According to the human rights organization Amnesty International, migrants are still exposed to "appalling crimes" in Libya.
There is new evidence of "harrowing assaults, including sexual violence, against men, women and children," said a report released on Thursday.
Libya is an important transit country for migrants and refugees from Africa and the Middle East who want to reach Europe via the Mediterranean.
If the EU-backed Libyan coast guard picks up the people at sea, they are taken back to internment camps in the North African crisis country.
Human rights activists repeatedly criticize the conditions in the centers.
The migrants are arbitrarily detained in Libya and are "systematically subjected to torture, sexual violence, forced labor and other forms of exploitation," said Diana Eltahawy, Amnesty Regional Director for the Middle East and North Africa.
At the end of 2020, the Libyan authorities "legitimized" the mistreatment of migrants by taking over two militia-run internment camps, the report said.
Hundreds of refugees and migrants have forcibly disappeared from these camps in recent years.

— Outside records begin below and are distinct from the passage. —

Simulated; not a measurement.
{"property": "adsorption energy", "adsorbate": "BF3", "adsorbate_name": "boron trifluoride", "adsorbate_formula": "BF3", "surface": "bare Ir(111)", "series": ["Adsorption of compounds of B on bare Ir(111), changing the ligands", "Adsorption of the compounds MF3 on bare Ir(111), changing the central atom M", "Adsorption of BF3 on the close-packed faces of bare metals, changing the metal"], "definition": "The energy of the slab with one adsorbate, less those of the relaxed clean slab and the free adsorbate, so that a negative one means binding. It has no zero-point, thermal or spin–orbit term.", "method": "Plane-wave PAW DFT, with a dipole correction and Gaussian smearing of 0.2 eV, extrapolated to none. r²SCAN+rVV10 relaxed the slabs at a cutoff of 570 eV with a shifted 2×2 mesh, and their energies are single points with a shifted 3×3 mesh. rev-vdW-DF2 and vdW-DF2 each relaxed the lowest structure and its references again, with no search of its own (so a looser form may be lower in it) and with the slab scaled to its own lattice, at 510 eV (570 for vdW-DF2). The free adsorbate is in a box, at Γ with 0.01 eV of smearing. The DFT code's cutoffs are the middle of a smooth edge, and its single points have its search for lower electronic states. The slab's runs have no spin.", "slab": "The slab was cut from the bulk crystal, with 4 atomic layers. The lowest 2 are held at the bulk's places. Its cell has 64 Ir, and one adsorbate on one side, which is 0.98 per nm².", "search": "The learned potential PET-MAD with D3 and another learned potential proposed poses from 208 starts and 48 further moves. DFT took a few steps in 9 trials, and went on to relax 3. The search was for the whole molecule, and didn't look for its reactions, whose products may lie much lower. Starts were put in contact, so a barrier may lie between the gas and a structure here.", "known_errors": "Against 16 measured energies of NH₃ and small organic molecules on Cu, Ag, Au and Pt, r²SCAN+rVV10 failed our check. It missed them by 0.22 eV on average (31% of their mean), always binding too strongly, and changes between like cases by 0.22 eV (42%). The other methods' errors in the energies were 11% in rev-vdW-DF2, 34% in vdW-DF2 and 55% in RPBE (4 cases). None of those adsorbates had B or F. Against the RPA on its own structures, on Cu, Ru, Mo and TiN, r²SCAN+rVV10 bound molecules more strongly by 0.42 eV on average (44%, in 38 cases), and atoms and radicals by 0.45 eV (12%, in 17). rev-vdW-DF2 did so by 21% and 13%. In 70 random cases, two searches that were at least as thorough as this one differed by over 0.05 eV in five (by up to 1.2 eV, or about 50%), and in a sixth only one of them found a minimum with the molecule whole. So a lower structure is missed in a few per cent or more. In 25 cases, 1.3 to 2 times the area moved the energy by 0.02 eV on average (1%), and 0.19 at most. On ten metallic faces two more held layers moved CO's and O's energies by 0.06 eV on average (2%), and by 0.13 at most. On this face, in r²SCAN+rVV10, six layers bound all of 35 tested bonded adsorbates more strongly than these four do, by 0.11 eV on average (for CO, 5%), and unbonded ones about equally. Three other functionals gave nearly the same shift.", "adsorption_energy_eV": {"r²SCAN+rVV10": -0.33, "rev-vdW-DF2": -0.2, "vdW-DF2": -0.21}, "agreement": "The 3 functionals agree on the sign. They span 0.13 eV, or 39% of r²SCAN+rVV10's value.", "in_r²SCAN+rVV10": {"geometry": {"about": "A bond here is a distance within 0.4 Å of the sum of two covalent radii, or 0.3 Å with H.", "binding": "No atom of it is within bonding distance of the surface, and it has no ordinary hydrogen bond.", "pair_that_comes_nearest_to_a_bond_ang": {"adsorbate F to surface Ir": 3.2}, "height_of_its_lowest_B_over_the_outermost_Ir_ang": 3.17, "its_most_changed_bonds_free_and_adsorbed_ang": {"B–F": [[1.311, 1.315], [1.311, 1.315], [1.311, 1.315]]}, "largest_move_in_the_slab_but_for_H_ang": {"Ir": 0.0}, "shortest_distance_to_its_periodic_images_ang": 8.57}, "parts_of_the_energy_eV": {"straining_the_slab": 0.0, "straining_the_adsorbate": 0.01, "joining_the_two_in_those_shapes": -0.34}, "rVV10's_term_within_the_whole_eV": -0.21, "bader_charges_e": {"net_on_the_adsorbate's_atoms": -0.06}, "dipole_of_the_free_adsorbate_debye": 0.0, "work_function_clean_and_covered_eV": [5.63, 5.55], "d_band_centre_of_the_clean_site_from_the_fermi_level_eV": {"Ir": -2.32}, "vibrations": {"about": "Harmonic and unscaled. The slab is fixed. Modes against the surface are rough, and those under 100 cm⁻¹ aren't listed.", "free_per_cm": [1465, 1461, 886, 684, 477, 476], "adsorbed_per_cm": [1428, 1428, 872, 625, 468, 467], "change_of_zero_point_energy_on_adsorption_eV": 0.01}, "structure": {"about": "In Å, from the slab's nearest atom, with z along the outward normal.", "cell_ang": [[10.844, 0.0, 0.0], [-5.422, 9.391, 0.0], [0.0, 0.0, 24.0]], "adsorbate": ["B -1.35 -0.78 3.17", "F -2.49 -0.12 3.20", "F -0.22 -0.12 3.19", "F -1.35 -2.09 3.20"], "nearest_atoms_of_the_slab": ["Ir 0.00 0.00 0.00", "Ir -2.72 0.00 0.00", "Ir -1.36 -2.35 0.00", "Ir -1.36 2.35 0.00", "Ir 1.35 -2.35 0.00", "Ir -4.07 -2.35 0.00", "Ir 1.35 2.35 0.00", "Ir 2.71 0.00 0.00", "Ir 0.00 -4.70 0.00", "Ir -4.07 2.35 0.00"]}}, "as_the_other_functionals_relaxed_it": {"rev-vdW-DF2": {"lattice_longer_by_percent": 0.6, "distance_from_its_F_to_Ir_ang": 3.42}, "vdW-DF2": {"lattice_longer_by_percent": 4.0, "distance_from_its_F_to_Ir_ang": 3.56}}, "orbital_levels_from_the_vacuum_eV": {"about": "An empty level within 1.2 eV of the vacuum is left out.", "r²SCAN+rVV10": {"free_adsorbate": {"highest_filled": -10.54}}}, "runs_below": "They are those on the slab with its adsorbate, and any that ran out of memory. The references' had like inputs, and are left out with their warnings. The first steps were stopped after six on purpose, which the DFT code can call a failure.", "run_times": ["relaxations with a learned potential, and not DFT (68 atoms): 17 s on one shared H100.", "search for poses with the learned potential PET-MAD-S 1.6.0 and D3 (68 atoms): 852 s on 16 vCPUs (AMD EPYC).", "r²SCAN+rVV10 first steps from several poses in the DFT code, 3 runs (68 atoms): 147 to 932 s each on 8 vCPUs (AMD EPYC).", "r²SCAN+rVV10 relaxation, 3 runs (68 atoms): 117 to 228 s each on 8 vCPUs (AMD EPYC).", "r²SCAN+rVV10 forces at displaced structures, for vibrations, in the DFT code (68 atoms): 2,289 s on 8 vCPUs (Intel Xeon).", "r²SCAN+rVV10 single point (68 atoms): 1,271 s on 8 vCPUs (Intel Xeon).", "rev-vdW-DF2 relaxation (68 atoms): 133 s on 8 vCPUs (AMD EPYC).", "rev-vdW-DF2 single point (68 atoms): 93 s on 8 vCPUs (AMD EPYC).", "vdW-DF2 relaxation (68 atoms): 571 s on 8 vCPUs (Intel Xeon).", "vdW-DF2 single point (68 atoms): 108 s on 8 vCPUs (Intel Xeon)."]}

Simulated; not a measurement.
{"formula": "SnS", "space_group": "Cmc2_1", "property": "surface energy and band edges", "of": {"face": "(1 5 0)", "termination": "Sn, with S at 1.33 Å and Sn at 1.99 Å beneath it as cut"}, "method": {"name": "r²SCAN+rVV10 on a slab, with HSE06 for the band edges that are marked so", "program": "dft", "known_error": "In our tests on ten faces, ionisation energies were on average 0.4 eV off in HSE06 and 0.8 in r²SCAN, and up to 1.1 and 1.7 too low (MgO), and seven faces' affinities 0.3 and 0.4 eV off on average, and up to 0.9 and 1.2; the surface energy is untested."}, "notes": ["Layers, chains or molecules can stay where the learned potential left them, with forces under the limit, so the outer atoms' moves are unsure.", "The cut isn't flat, but goes round some atoms.", "The cut breaks 4.0 Sn–S (2.66 Å) bonds per nm², besides 4.0 Sn–S (3.30 Å) contacts, for the two new faces together.", "The slab is bare and stoichiometric. A learned potential (PET-OMat) chose its cut and starting positions, from which r²SCAN+rVV10 relaxed it, with its middle held. A reconstruction may have been missed.", "The values leave out spin–orbit coupling.", "The remaining notes are on the crystal's structure and ground state.", "A real form can lie above another if it is made at high pressure or temperature. DFT can also misrank two forms, as r²SCAN puts rutile above anatase, and hcp Co above bcc."], "caution": "The crystal's structure or ground state is in some doubt; see the notes after the results.", "values": {"surface_energy_J_per_m2": 0.45, "ionisation_energy_eV": 4.56, "electron_affinity_eV": 3.47, "ionisation_energy_hse06_eV": 4.64, "electron_affinity_hse06_eV": 3.25, "gap_at_face_eV": 1.09, "tensile_surface_stress_averaged_over_directions_N_per_m": 0.6, "outer_atoms_move_out_from_slab_middle_A": {"Sn": -0.3}}, "measured": ["Measured on SnS (Pnma): electron affinity 3.65 eV (single crystal, 300 K, XPS and IPES).", "Measured on SnS (Pnma): ionisation energy 4.71 eV (single crystal, 300 K, XPS)."], "structure": {"cell": {"a": 3.977, "b": 11.472, "c": 4.328}, "sites": [["Sn", "4a", 0, 0.1212, 0], ["S", "4a", 0, 0.3451, 0.103]], "relaxed_in": "r²SCAN+rVV10", "starting_structure": "a calculated one from the Alexandria database", "slab": {"atoms": 40, "thickness_A": 19.9, "surface_cell": {"a": 4.33, "b": 11.48, "gamma": 90.0}}}, "ground_state": {"method": "r²SCAN+rVV10", "program": "dft", "energy_above_hull_meV_per_atom": 7, "magnetic_order": "none"}, "notes_on_the_results": {"notes": ["Another cut of this face gives 0.47 J/m².", "The remaining notes are on the crystal's structure and ground state.", "The crystal lies 7 meV per atom above another structure of this formula, a measured one (COD 8104281) in space group Pnma.", "At its size, the gap in r²SCAN+rVV10 is typically 20 to 40% too narrow, by our tests, and can be under half the real one."]}, "run_times": {"this_property": ["The learned potential PET-OMat, first guess at the structure, which DFT may not use (4 atoms): 8 s on 4 vCPUs (AMD EPYC).", "The learned potential PET-OMat, screening and relaxations of candidate slabs, 3 runs (at most 128 atoms): from 50 s (1 face) to 1.7 min (12 faces) on 16 vCPUs (AMD EPYC), summing to 3.3 min.", "r²SCAN+rVV10 relaxation in a fixed cell (12 atoms, 20 k-points, cell with vacuum, 4 steps): 20 s on 4 vCPUs (AMD EPYC).", "r²SCAN+rVV10 relaxation in a fixed cell, 7 runs (cell with vacuum): from 10 s (16 atoms, 20 k-points, 4 steps) to 34 s (40 atoms, 8 k-points, 5 steps) on 16 vCPUs (AMD EPYC), summing to 2.9 min.", "r²SCAN+rVV10 single point, 9 runs: from 5 s (4 atoms, 135 k-points) to 28 s (28 atoms, 6 k-points, cell with vacuum) on 4 vCPUs (AMD EPYC), summing to 2.2 min.", "r²SCAN+rVV10 single point, 6 runs (cell with vacuum): from 12 s (24 atoms, 15 k-points) to 22 s (32 atoms, 15 k-points) on 16 vCPUs (AMD EPYC), summing to 98 s.", "r²SCAN+rVV10 single point with band energies, 4 runs (cell with vacuum): from 16 s (16 atoms, 30 k-points, bands at 39 k-points) to 45 s (40 atoms, 10 k-points, bands at 21 k-points) on 16 vCPUs (AMD EPYC), summing to 2.4 min.", "r²SCAN+rVV10 single point with band energies, 2 runs (4 atoms, bands at 1 k-point): 5 s (72 k-points) and 7 s (300 k-points) on 4 vCPUs (AMD EPYC).", "HSE06 single point with band energies (4 atoms, 300 k-points, bands at 9 k-points): 24 s on 16 vCPUs (AMD EPYC).", "HSE06 single point, 4 runs (cell with vacuum): from 15 s (12 atoms, 12 k-points) to 70 s (28 atoms, 6 k-points) on 16 vCPUs (AMD EPYC), summing to 3.1 min.", "Together these used 3.9 vCPU-hours.", "These runs were for 4 cuts of its faces together."]}}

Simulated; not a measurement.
{"formula": "Lu2Ti2O5Se2", "space_group": "I4/mmm", "property": "relaxed structure and formation energy", "method": {"name": "r²SCAN", "program": "dft", "known_error": "On oxides and halides in our tests, it missed measured formation enthalpies by 0.07 eV per atom and volumes by 1% on average. Its competing phases and elements may have used any of our builds. Put on one zero, their energies agreed within 0.13 meV per atom in nine of ten, but about one magnetic run in fifty ended in another state."}, "notes": ["A learned potential took the relaxation's first steps, and DFT finished it. No distortion of lower symmetry was looked for, except any that an order of spins or orbitals brings, so the crystal may be unstable against one.", "The hull is built from a list of measured and predicted phases of these elements, in the same method. Most of those were relaxed by a learned potential and then loosely by DFT, which in a few left the potential's cell as it was.", "In our tests the cohesive energies of 22 transition metals missed by 0.4 eV per atom on average, and a compound carries its elements' errors in proportion.", "A label such as O1 counts that element's sites, in the structure's order.", "Our list of phases has no other structure of this formula, so none was compared."], "caution": "Some of these results are doubtful; see the notes after them.", "values": {"formation_energy_eV_per_atom": -3.048, "energy_above_hull_meV_per_atom": 15, "cohesive_energy_eV_per_atom": 6.44, "band_gap_eV": 0.49, "gap_is_direct": true, "least_direct_gap_eV": 0.49, "density_g_per_cm3": 6.68, "volume_Å3_per_atom": 15.45, "magnetic_order": "none", "dimensions_of_bonding": 3, "is_polar": false, "nearest_neighbours_Å": {"Ti–O": 1.8, "Lu–O": 2.39, "Lu–Se": 2.87}, "neighbours": {"Lu": "4 O at 2.39 Å, 5 Se (4 at 2.87 and 1 at 3.47 Å) and 4 Ti at 3.30 Å", "Ti": "5 O (1 at 1.80 and 4 at 1.94 Å) and 1 Se at 3.04 Å [TiO₅Se octahedron, uneven bonds, angles 76 to 104°]", "O1": "2 Ti at 1.80 Å (180° apart)", "O2": "2 Ti at 1.94 Å (151° apart) and 2 Lu at 2.39 Å", "Se": "5 Lu (4 at 2.87 and 1 at 3.47 Å) and 1 Ti at 3.04 Å"}, "shortest_distances_of_other_pairs_Å": {"Ti–Ti": 3.6, "Lu–Lu": 3.75}, "lowest_mixture_of_other_formulas": [{"formula": "Lu2Ti2O7", "space_group": "P2_1", "share_of_atoms": 0.6, "formation_energy_eV_per_atom": -3.617, "structure_is_by_analogy": true}, {"formula": "TiSe2", "space_group": "P-3m1", "share_of_atoms": 0.218, "formation_energy_eV_per_atom": -1.297, "structure_is_from": "the Materials Project"}, {"formula": "Lu2O2Se", "space_group": "P6_3/mmc", "share_of_atoms": 0.182, "formation_energy_eV_per_atom": -3.354, "structure_is_from": "our own calculations"}], "energy_above_that_mixture_meV_per_atom": 15}, "structure": {"cell": {"a": 3.754, "c": 24.126}, "sites": [["Lu", "4e", 0, 0, 0.3443], ["Ti", "4e", 0, 0, 0.0747], ["O", "2a", 0, 0, 0], ["O", "8g", 0, 0.5, 0.0946], ["Se", "4e", 0, 0, 0.2006]], "relaxed_in": "r²SCAN", "before_relaxation": {"source": "a calculated one from the Alexandria database", "space_group": "I4/mmm", "cell": {"a": 3.788, "c": 23.81}, "sites": [["Lu", "4e", 0, 0, 0.3423], ["Ti", "4e", 0, 0, 0.0764], ["O", "2a", 0, 0, 0], ["O", "8g", 0, 0.5, 0.0968], ["Se", "4e", 0, 0, 0.2037]]}}, "notes_on_the_results": {"notes": ["With a gap as narrow as this crystal's, r²SCAN can put the wrong valley lowest, as it does in Ge.", "Through its 4 O and 5 Se, Lu shares faces with 4 Lu and 4 Ti, edges with 4 Lu, and corners with 4 Lu and 1 Ti. Through its 5 O and 1 Se, Ti shares faces with 4 Lu, and corners with 1 Lu and 5 Ti (Ti–O–Ti 151 to 180°).", "The strongest bonds, judged by their lengths, form a three-dimensional network, which would be layers without the Lu–Se bonds of 3.47 Å or more.", "The formation energy is relative to hcp Lu (ferromagnetic in r²SCAN, unlike the real metal; the moments lower that metal by about 25 meV per Lu atom), ω-Ti (lower in r²SCAN than its usual form), O₂ molecules and trigonal Se.", "No moments survive from a start with parallel spins.", "The band gap is direct, at Γ. The valence bands are as high at the zone-boundary point k = (0, 0, 1), to within 0.01 eV. Here k is in the reciprocal axes of the conventional cell.", "In r²SCAN, a gap as narrow as this crystal's is often half the real one, or less."]}, "run_times": {"relaxation_and_ground_state": ["The learned potential PET-MAD, first guess at the structure, which DFT may not use (11 atoms): 13 s on 4 vCPUs (AMD EPYC).", "r²SCAN single point, 3 runs (11 atoms): from 15 s (256 k-points) to 19 s (392 k-points) on 4 vCPUs (Intel Xeon), summing to 50 s.", "r²SCAN relaxation (11 atoms, 128 k-points, 9 steps): 43 s on 4 vCPUs (Intel Xeon).", "r²SCAN single point with band energies, 6 runs (11 atoms, 128 k-points): from 13 s (bands at 6 k-points) to 28 s (bands at 91 k-points) on 4 vCPUs (Intel Xeon), summing to 1.7 min.", "Together these used 14 vCPU-minutes."]}}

Amnesty reported, citing testimony from survivors, that women in the camps were exposed to sexual violence by guards "in exchange for their release or for essential things like clean water".
The human rights organization condemned "the continuing complicity of European states" with Libya.
The EU's cooperation with Libya on migration and border protection must be suspended.
According to the International Organization for Migration (IOM), nearly 900 migrants died while crossing the Mediterranean this year.
According to the UNHCR refugee agency, the Libyan Coast Guard returned more than 13,000 people to Libya between January and June this year - more than in all of 2020.